### WHAT THE EXERCISE ASKS
Copy exactly the lines of the data below that run from the line holding "YSc4AlN6 [Cm] by" through the line holding "hydrochlorothiazide form I", both ends included.

*** Opening MATERIAL FOR THIS TASK ***

First-principles data

| formula | symmetry | functional | ⟨d⟩ from the I site to its 6 NNs [Å] |
|---|---|---|---|
| CsFr₂I₆K₃ | C2/m | r2SCAN | 3.749 |
| Br₂HIRb₄ | P2/m | r2SCAN | 3.551 |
Ga2Ge2O7 [C2/c] by PW91 (remark: doubtful: it includes the strain energy of another functional's geometry) -> formation energy -1.69 eV per atom
AsI6Sb [R3, rhombohedral] by LDA (remark: doubtful: it includes the strain energy of another functional's geometry) -> formation energy -0.64 eV per atom
Al2InSbSr [P3m1, trigonal] by PBEsol -> formation energy -0.21 eV per atom
Fe8GeSi6Sn [R3, rhombohedral] by PBE+rVV10L (remark: doubtful: it includes the strain energy of another functional's geometry) -> formation energy -0.33 eV per atom
MoNbSe4 [Cm, monoclinic] by rev-vdW-DF2 -> formation energy -0.77 eV per atom
GaLuO3 [Cm] by PBEsol -> formation energy -2.61 eV per atom
M'-type O4TaY by LDA -> formation energy -3.69 eV per atom [observed: formation enthalpy = -2067 kJ/mol, or -3.571 eV/atom (M' monoclinic, powder, 298 K, oxide melt solution calorimetry with literature oxide enthalpies)]
NbS2Te2W [Cm, monoclinic], isolated sheet, layer count 1 by r2SCAN+rVV10 (remark: doubtful: it includes the strain energy of another functional's geometry) -> formation energy -0.58 eV per atom
Bi6S2SeTe6, isolated sheet by PBE (remark: doubtful: it includes the strain energy of another functional's geometry) -> formation energy -0.27 eV per atom
As4I3P3 [Cm, monoclinic], isolated sheet, layer count 1 by PET-OMat-S+D3(BJ) (machine-learned potential) -> formation energy 0.02 eV per atom
Al2BGaN4 [Aem2, orthorhombic] by LDA (remark: doubtful: it includes the strain energy of another functional's geometry) -> formation energy -1.23 eV per atom
GaInSe2 [Pm, monoclinic] by SevenNet-l3i5+D3(BJ) (machine-learned potential) -> formation energy -0.51 eV per atom
Pt2SSe2Te [P3m1, trigonal], isolated sheet, layer count 1 by MACE-MPA-0 (machine-learned potential) (remark: doubtful: it includes the strain energy of another functional's geometry) -> formation energy -0.33 eV per atom
Cu3Sn [Pmmn, orthorhombic] by MACE-MPA-0 (machine-learned potential) -> formation energy 0.00 eV per atom [observed: formation enthalpy = -32.8 kJ/mol (orthorhombic Cu3Ti type)]
AlInN6Sc4 [Pm, monoclinic] by PBEsol -> formation energy -1.49 eV per atom
WMoSeTeS2 [P3m1] by rev-vdW-DF2 -> formation energy -0.66 eV per atom
YSc4AlN6 [Cm] by PBE -> formation energy -1.64 eV per atom
IrNbTa2 [Fm-3m, cubic] by optB86b-vdW (remark: doubtful: it includes the strain energy of another functional's geometry) -> formation energy -0.40 eV per atom
Ag2BiCsK3Sb [Pm, monoclinic] by PBE -> formation energy -0.37 eV per atom
WMoO6 [P21/m] by PBE (remark: doubtful: it includes the strain energy of another functional's geometry) -> formation energy -1.98 eV per atom
InSbTe3 [C2/m], sheet, 1 layer by SevenNet-0 (machine-learned potential) (remark: doubtful: it includes the strain energy of another functional's geometry) -> formation energy -0.23 eV per atom
Ge4Ir2NiPd [Pm, monoclinic] by MACE-MPA-0 (machine-learned potential) -> formation energy -0.35 eV per atom
cubic GaMo4S8 by SevenNet-0 (machine-learned potential) -> formation energy -0.82 eV per atom
nitratine (NNaO3) [R-3c, rhombohedral] by PBEsol (remark: doubtful: it includes the strain energy of another functional's geometry) -> formation energy -1.05 eV per atom [observed: formation enthalpy = -467.58 kJ/mol (single crystal, 298.15 K)]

First-principles data

Cu3FeSi4 [#146] / GGA-PBE / E_f: 0.05 eV per atom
Formula	Space group	Functional	Result	experiment
hydrochlorothiazide form I (C$_7$H$_8$ClN$_3$O$_4$S$_2$)	-	r2SCAN+rVV10	average Bader volume per C atom 10.2 Å3; average Bader volume per H atom 4.4 Å3; average Bader volume per O atom 18.1 Å3; average Bader volume per N atom 14.7 Å3; average Bader volume per S atom 5.6 Å3; average Bader volume per Cl atom 30.5 Å3	-
C$_{12}$H$_{11}$Br$_2$CuN$_3$	P2$_1$	r2SCAN+rVV10	Pugh's ratio B/G 2.65; longitudinal wave speed c$_L$ 2.88 km/s; S-wave velocity V$_S$ 1.44 km/s; Debye-averaged speed of sound 1.62 km/s; θ$_D$ 217 K; κ$_{ph}$,min 0.65 W m⁻¹ K⁻¹	-
YbCu$_2$Ge$_2$	I4/mmm	r²SCAN	ε′(633 nm) 0.43; imaginary permittivity ε″ at 633 nm 12	-
Tb$_2$CoGa$_8$	P4/mmm	r²SCAN	width of the hyperbolic frequency range 0.00 eV; avg. Im ε$_{inter}$ for λ from 800 to 2500 nm 37	-
NaTlIrF$_6$	P$\bar{3}$1c	HSE	computed E$_g$ (direct) 1.95 eV	-
Ba2Ag4Zn3Al	P-4m2	r²SCAN	(ρλ)_max (worst transport axis) 27.2 ×10⁻¹⁶ Ω m²	-
C$_6$H$_6$N$_9$Na$_3$O$_3$	P$\bar{6}$2c	HSE	computed band-gap energy 5.09 eV	-
RbSrBiBr$_6$	P$\bar{3}$1c	r2SCAN+rVV10	magnitude of the Sr quadrupole coupling constant 9.53 MHz; max. NQR freq. (Sr) 1.59 MHz; principal EFG component V$_{zz}$ at the Bi site -0.37 ×10²¹ V/m²; EFG asymmetry parameter η at the Bi site 0.00; magnitude of the Bi quadrupole coupling constant 3.76 MHz; max. NQR freq. (Bi) 0.627 MHz	-
RbMgH2F	P4/mmm	r²SCAN	minimum Mg–H interatomic distance 2.04 Å; minimum Mg–F interatomic distance 2.05 Å; minimum Rb–F interatomic distance 2.88 Å	-
Mg$_2$Ga$_2$Se$_5$	P$\bar{3}$m1	r2SCAN+rVV10	CBM effective mass 0.16 m_0	-
Re$_2$SeS$_3$	P$\bar{1}$	r2SCAN+rVV10	electron effective mass along an axis tilted 23 degrees from [01$\bar{1}$] 0.48 m_0; electron mass 6° off the a-axis 0.52 m_0; effective mass of electrons at an angle of 20° to the normal of the ab plane 5.3 m_0	-
CsHgBr	Fmmm	r2SCAN+rVV10	m$_h$* (∥ a) 0.23 m_0; effective hole mass parallel to b 0.33 m_0; hole eff. mass (c direction) 11 m_0	-
Fe$_2$NiPt$_3$	P4/mmm	r²SCAN	Fe spin moment magnitude (with SOC) 3.28 Bohr magnetons; Ni spin moment magnitude (with SOC) 0.94 Bohr magnetons; Pt spin moment magnitude (with SOC) 0.38 Bohr magnetons; net spin magnetic moment including spin–orbit interaction 8.29 μB per formula unit	-
CaLa14Sc	P4/mmm	r²SCAN	average Bader volume per Ca atom 19.9 Å3; average Bader volume per La atom 39.0 Å3; average Bader volume per Sc atom 34.7 Å3	-
C15 ZrFe2	Fd-3m	r²SCAN	ΔE$_f$ -0.20 eV/atom	formation enthalpy -75 kJ/mol (give or take 0.021, at 298 K, from a review of thermodynamic studies)
Sc$_7$Hf	Fm$\bar{3}$m	r²SCAN	lightness (L*) 76; color coordinate a* 3; b* 8; metric chroma C*$_{ab}$ 8	-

*** Closing MATERIAL FOR THIS TASK ***

### TASK SOLUTION
YSc4AlN6 [Cm] by PBE -> formation energy -1.64 eV per atom
IrNbTa2 [Fm-3m, cubic] by optB86b-vdW (remark: doubtful: it includes the strain energy of another functional's geometry) -> formation energy -0.40 eV per atom
Ag2BiCsK3Sb [Pm, monoclinic] by PBE -> formation energy -0.37 eV per atom
WMoO6 [P21/m] by PBE (remark: doubtful: it includes the strain energy of another functional's geometry) -> formation energy -1.98 eV per atom
InSbTe3 [C2/m], sheet, 1 layer by SevenNet-0 (machine-learned potential) (remark: doubtful: it includes the strain energy of another functional's geometry) -> formation energy -0.23 eV per atom
Ge4Ir2NiPd [Pm, monoclinic] by MACE-MPA-0 (machine-learned potential) -> formation energy -0.35 eV per atom
cubic GaMo4S8 by SevenNet-0 (machine-learned potential) -> formation energy -0.82 eV per atom
nitratine (NNaO3) [R-3c, rhombohedral] by PBEsol (remark: doubtful: it includes the strain energy of another functional's geometry) -> formation energy -1.05 eV per atom [observed: formation enthalpy = -467.58 kJ/mol (single crystal, 298.15 K)]

First-principles data

Cu3FeSi4 [#146] / GGA-PBE / E_f: 0.05 eV per atom
Formula	Space group	Functional	Result	experiment
hydrochlorothiazide form I (C$_7$H$_8$ClN$_3$O$_4$S$_2$)	-	r2SCAN+rVV10	average Bader volume per C atom 10.2 Å3; average Bader volume per H atom 4.4 Å3; average Bader volume per O atom 18.1 Å3; average Bader volume per N atom 14.7 Å3; average Bader volume per S atom 5.6 Å3; average Bader volume per Cl atom 30.5 Å3	-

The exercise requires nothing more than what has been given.